- PROBLEM TO WORK ON:
Search the data for the word "cohesive" and copy every line that contains it.

- EXTRACTED DATA:

DFT results

[rev-vdW-DF2//r2SCAN+rVV10] amorphous Si3N4 surface with 4.3 NH2 nm⁻² and 4.3 NH nm⁻², reaction N-[C3H7Cl2Si]* + HfCp(NMe2)3 → N-Hf(C5H5)(NMe2)2* + [C3H7Cl2Si]NMe2 (HfCp(NMe2)3 = (cyclopentadienyl)tris(dimethylamido)hafnium) at a full inhibitor layer of trichloro(propyl)silane (bound by Si(nPr)Cl3 + H* → SiC3H7Cl2* + HCl; 2.6 per nm²), less one molecule per cell,, 1.16 nm² of surface per supercell (remark: not checked against measurements; from a constrained structure, not a true saddle; its edge-sharing tetrahedra may be unusually reactive; one patch of a glass that a learned potential made; the slab has a lower form): ΔE‡ relative to the separated reactants = 3.14 eV, activation energy Ea referenced to the adsorbed state = 3.80 eV
[r2SCAN+rVV10] polar orthorhombic (Pca21) ZrO2 with Sr on 3.12% of the cation sites and compensating vacancies on 1.56% of the O sites, clamped to the polar phase's (001) plane at -3% biaxial strain, in its own lowest orientation, one quasi-random Zr31SrO63 cell: unit-cell volume per cation site = 33.61 Å^3, mean biaxial stress (tension positive) = -4.7 GPa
Simulation summary

crystal	symmetry	system	method	remark	result	experiment
Bi₂Cu₂O₅	Pna2₁, orthorhombic	-	r2SCAN+rVV10	-	E_f -1.03 eV/atom	-
In₄As₂Se₃	C2, monoclinic	-	r2SCAN+rVV10	-	E_f -0.50 eV/atom	-
Nb₂Fe₃Zn	P6₃/mmc, hexagonal	-	DFT (r2SCAN)	-	net spin moment 0.00 μB per atom	-
LiMg3BiTe2	Pmn21	-	r2SCAN+rVV10	-	E_f -0.79 eV/atom	-
LiCoPd₂	P6̄m2, hexagonal	-	DFT (r2SCAN)	-	computed bandgap 0.00 eV	-
MnO	Pca2₁, orthorhombic	-	r2SCAN+U	-	shear elastic modulus 23 GPa; Young modulus 63 GPa	MnO (cubic, Fm-3m): Young's modulus 173 GPa (polycrystal, 293 K, isotropic average from single-crystal data); MnO (rock salt, Fm-3m): shear modulus 68.49 GPa (296 K, Hill average of single-crystal constants, pulse ultrasonics)
antiperovskite Ca₃SnO	-	-	DFT (r2SCAN)	-	volume 22.4 Å3/atom	volume 22.59 Å³/atom (diffraction)
LiAlTe₂(120) surface	Pna2₁, orthorhombic	-	DFT (r2SCAN)	-	surface energy per unit area 0.37 J/m²	-
Mg₃MoN₄	P1̄, triclinic	-	DFT (r2SCAN)	-	bulk modulus K 146 GPa	-
SrPtAl	P-6m2	-	DFT (r2SCAN)	-	net spin moment 0.00 μB per atom	-
α-Sr₂VO₄	I4/mmm, tetragonal	-	hybrid DFT (HSE06)	-	volume 13.2 Å3/atom	volume 13.22 Å³/atom (diffraction)
(H₃O)Mn(HSO₄)(O₂)(SO₄)·4H₂O	P1̄, triclinic	-	r2SCAN+U+rVV10	-	computed bandgap 1.40 eV	-
Rb₃LiGe₂Si₂(101) surface	Pnma, orthorhombic	-	DFT (r2SCAN)	may be polar	surface energy per unit area 0.31 J/m²	-
FeCoNi₂B₂	Fmm2, orthorhombic	double counting: fixed, bands: r2scan, kelvin: 600	r2SCAN+DMFT at 600 K with a fixed double counting, paramagnetic	-	DMFT bandgap Eg in the PM phase 0.0 eV; largest long-lived local moment along one axis in paramagnetic DMFT 1.05 μB; largest instantaneous local magnetic moment along one axis from DMFT 2.00 μB	-
ZnV2OTe2	I-4m2	-	r2SCAN+rVV10	-	E_f -0.96 eV/atom	-
TaPtTe₃	P2₁/m, monoclinic	-	r2SCAN+rVV10	-	theoretical density 9.47 g/cm³; formation energy with respect to competing phases 82 meV atom⁻¹; cohesive energy of the solid 4.78 eV/atom; total density of states (TDOS) at EF 0.53 per eV per atom	-
PdIn₂Se₄	R3̄m, rhombohedral	-	r2SCAN+rVV10	-	net spin moment 0.00 μB per atom	-
BaFe₂TiO₆	C2/c, monoclinic	-	r2SCAN+U	-	volume 13.5 Å3/atom	-
Zr2P4O11F6	P21/m	(101) surface	r2SCAN+rVV10	-	surface energy per unit area 0.15 J/m²	-
Ag₂VO(P₂O₇)	P2₁/c, monoclinic	-	r2SCAN+U	-	volume 12.6 Å3/atom	volume 12.59 Å³/atom (diffraction)
Fe₄Co₈Al₃P	Pm3̄m, cubic	-	DFT (r2SCAN)	-	largest local moment 3.06 μB; magnetisation μ0M 1.43 T; spin polarization ratio at the Fermi energy (absolute value) 100 %; energy by which FM order is favored over the best competing order 132 meV per magnetic atom	-
ScTi₃Co₃Pd₉	R3̄m, rhombohedral	double counting: fixed, bands: pbesol, kelvin: 600	PBEsol+DMFT at 600 K with a fixed double counting	-	magnetic-ion character at the poorer band edge in DMFT, set to 0 if gapless or if a wide band determines the gap 0.00 %	-
Hf₂Zr₂Mo₃Mn₅	R3̄m, rhombohedral	-	DFT (r2SCAN)	-	bulk modulus K 121 GPa	-
LiCuO₂	I4₁/a, tetragonal	-	r2SCAN+U	-	volume 9.1 Å3/atom	-
Th2Fe3Pd15	P4/mmm	-	DFT (r2SCAN)	-	bulk modulus K 166 GPa	-
Cu₅AuSn₂(100) surface	Pmm2, orthorhombic	-	DFT (r2SCAN)	-	workfunction 4.60 eV	-
ZrTiMn₂Ge₂	Amm2, orthorhombic	-	DFT (r2SCAN)	-	bulk modulus K 111 GPa	-
WO2	P63/mmc	-	r2SCAN+rVV10	-	net spin moment 0.00 μB per atom	-
KBa₂BiFe₄O₁₀	P6₃mc, hexagonal	-	DFT (r2SCAN)	-	computed bandgap 2.07 eV	-
HfCrSn₂	I4/mmm, tetragonal	-	DFT (r2SCAN)	-	theoretical density 9.28 g/cm³; formation energy with respect to competing phases 104 meV atom⁻¹; cohesive energy of the solid 4.19 eV/atom; total density of states (TDOS) at EF 0.49 per eV per atom	-
K2TlGaO4	I-4	(100) surface	DFT (r2SCAN)	-	valence band maximum below the vacuum level 5.33 eV	-
VCo₈Al₇	Pm3̄m, cubic	-	DFT (r2SCAN)	-	volume 11.5 Å3/atom	-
DFT results

ordered Ga0.75Al0.25As in P3m1, +2.4% uniaxial strain parallel to [0001]; DFT-LDA; calculated smallest direct gap 0.485 eV; vs measured: Ga0.75Al0.25As (alloy, F-43m): band gap = 1.81 eV (film, 300 K, direct, reflectivity)
Ba2CaWO6 in I4/m, +2.4% biaxial strain in the (110) plane; GGA-PBE (remark: doubtful); hole mass (harmonic mean over directions) 7.001 m_e
lead hafnate in Pbam; r2SCAN meta-GGA (remark: doubtful); hole mass (harmonic mean over directions) 0.733 m_e
HfZr2TiSi4 in Pmm2, pressure: 3 GPa; SCAN; density of states within about 0.2 eV of the Fermi level 0.373 states/eV per atom
Al3NSb2 in P3m1; MACE-MPA-0 (machine-learned potential) (remark: doubtful: it relaxed to a cell whose proportions differ from the given one's by over 8%); volume 21.7 Å³ per atom
NiPt3Ge2Si2 in Pm; vdW-DF-cx; volume 15.2 Å³ per atom
Fe3TlSe3 in P63/m, spins alternating (0001) planes; GGA-PBE; density of states within about 0.4 eV of the Fermi level 0.840 states/eV per atom; largest spin moment on one atom 2.187 μB; energy relative to the ferromagnetic start 107.9 meV per Fe atom
TiMoCoAl in F-43m; PET-OMat-S (machine-learned potential); bulk modulus 155 GPa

Calculated properties

formula, symmetry, functional, K0 [GPa]
orthorhombic Ba2Ce2O5, "Pbam, no. 55", r²SCAN, 77
hexagonal KZnSb, "P6_3/mmc, no. 194", r2SCAN+rVV10, 30
tetragonal La5In3, "I4/mcm, no. 140", r2SCAN+rVV10, 42
hexagonal Zr10In3Bi3, "P-62m, no. 189", r²SCAN, 104
tetragonal Hf2NiAl8, "P4/mmm, no. 123", r²SCAN, 117
rhombohedral K4MgBr6, "R-3c, no. 167", r2SCAN+rVV10, 19
Mn6AlGe, Cmmm, r²SCAN, 119
Sc6Ru5, Immm, r²SCAN, 122
Cr4SiS8, F-43m, r²SCAN, 69
orthorhombic ZrNbW, "Imma, no. 74", r²SCAN, 181
hexagonal La3BeAlS7, "P6_3, no. 173", r²SCAN, 58
Bi8Se9, R-3m, r2SCAN+D4, 32
monoclinic YC, "C2/m, no. 12", r²SCAN, 68
trigonal CaCdSeS, "P3m1, no. 156", r2SCAN+rVV10, 42
tetragonal LaMg2Ag4, "I4/mmm, no. 139", r²SCAN, 70
orthorhombic Hf3AlC, "Cmcm, no. 63", r²SCAN, 151
ScHf5N3, C2/m, r²SCAN, 190
cubic BiPtSe, "P2_13, no. 198", r²SCAN, 101
Co5Al6, Immm, GGA-PBEsol, 171
cubic Ni6ZnGa8, "Pm-3m, no. 221", r²SCAN, 153
cubic Ga4Bi3As, "P-43m, no. 215", r2SCAN+rVV10, 50
tetragonal Ga2TeS2, "I4_1md, no. 109", r²SCAN, 30
LaRh2Sn4, Pnma, r²SCAN, 100
gugiaite (Ca2BeSi2O7), -, r2SCAN+rVV10, 121
tetragonal V5Si4, "P4_12_12, no. 92", GGA-PBEsol, 191
tetragonal TiNbAl6, "P4/mmm, no. 123", r²SCAN, 126
tetragonal YbSn, "P4/mmm, no. 123", r2SCAN+rVV10, 54
tetragonal Sc4Mg3Cu, "P4/mmm, no. 123", r²SCAN, 56
cubic VPt3, "Pm-3m, no. 221", r²SCAN, 251
tetragonal HfZrSb, "I4/mmm, no. 139", r²SCAN, 119
orthorhombic ZrGe2O6, "Pbcn, no. 60", r²SCAN, 231
NbNi6Te2, I4mm, r²SCAN, 131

Simulation summary

Crystal, Space group, Functional, Birefringence δ, Optical index n
CdAg2SiTe4, I-42m, "r2SCAN, of the electrons alone, at long wavelengths", 0.048, 3.059
FeCaO2, P-42_1m, "HSE06, on the structure from r2SCAN, of the electrons alone, at long wavelengths", 0.166, 2.172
Simulation summary

- hexagonal Au₅Co₉Rb in P6₃/mmc, No. 194: PBE average volume per atom 17.5 Å3/atom
- trigonal Al₂Ga₄P₃As₃ in P3m1, No. 156, uniaxial strain ε = +1% along [112̄0]: PET-OMat-S+D3(BJ) (machine-learned potential) average volume per atom 21.6 Å3/atom
- cubic HgCsBr₃ in Pm3̄m, No. 221, at a pressure of 0.5 GPa: PBE+D3 average volume per atom 35.0 Å3/atom [expt.: HgCsBr3 (Pm-3m) at ambient pressure: volume = 38.42 Å³/atom (diffraction)]
- Ca2SeSO2 in R3m: PBEsol average volume per atom 18.6 Å3/atom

- PROBLEM SOLUTION:
TaPtTe₃	P2₁/m, monoclinic	-	r2SCAN+rVV10	-	theoretical density 9.47 g/cm³; formation energy with respect to competing phases 82 meV atom⁻¹; cohesive energy of the solid 4.78 eV/atom; total density of states (TDOS) at EF 0.53 per eV per atom	-
HfCrSn₂	I4/mmm, tetragonal	-	DFT (r2SCAN)	-	theoretical density 9.28 g/cm³; formation energy with respect to competing phases 104 meV atom⁻¹; cohesive energy of the solid 4.19 eV/atom; total density of states (TDOS) at EF 0.49 per eV per atom	-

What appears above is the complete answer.